Remote roaming backed
Politicians have joined a call for mandated roaming to improve mobile phone reception in remote areas.
Currently, mobile phone towers are locked to specific providers. In regional areas, this means that only customers with that provider, typically Telstra, can use the service.
But regional federal MPs want the towers unlocked for other providers to allow ‘mandated roaming’.
They say this would help improve social and economic outcomes in rural areas and assist in natural disasters.
“We should be opening up these towers for multi-service so if you're travelling, working or living in regional Australia you can get a phone signal,” says independent Member for Indi Helen Haines.
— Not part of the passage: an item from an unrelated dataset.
Calculated properties

ordered AgInTe₁.₅S₀.₅ (space group C2) was studied in PET-MAD-S 1.6 (machine-learned potential), where its formation energy equals -0.42 eV/atom. the ordered In₀.₂₅Al₀.₇₅P (010) surface (space group Cm) (slab thickness = 5.9 Å) was studied in GW (G0W0@PBEsol), where its computed band gap equals 2.50 eV.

The Nationals have joined the call for mandated roaming too.
However, Telstra and others have warned that unlocking towers could be a disincentive to invest in regional Australia, and may not improve connection issues for locals.
“I think the engineers that work for each carrier are probably best to advise whether this is a solution for them, rather than an MP who may not be qualified in this area,” Better Internet for Regional Rural and Remote Australia co-founder Kristy Sparrow has told reporters.
Telstra says it has invested $11 billion in national mobile networks to date, and claims mandated roaming would only drive up prices for customers and stifle investment in the regions.
“If it sounds too good to be true, it usually is,” a Telstra spokesperson has told reporters.
“Mandated roaming may sound like a simple way to increase mobile coverage, but it would actually threaten the long-term future of rural and regional Australians.”
Telstra’s rival TPG says infrastructure sharing would deliver new choices to regional communities.
Meanwhile, Independent telecommunications analyst Paul Budde says increasing market competition is “always better”.
“Providing infrastructure is extremely costly … in some areas it doesn't make sense to have three mobile network towers in places where there are only 500 people,” he said.
“We should look at what's best for the customer and if it's better for the customer to have [mandated mobile] roaming, then the ACCC will have to start looking at the reality.”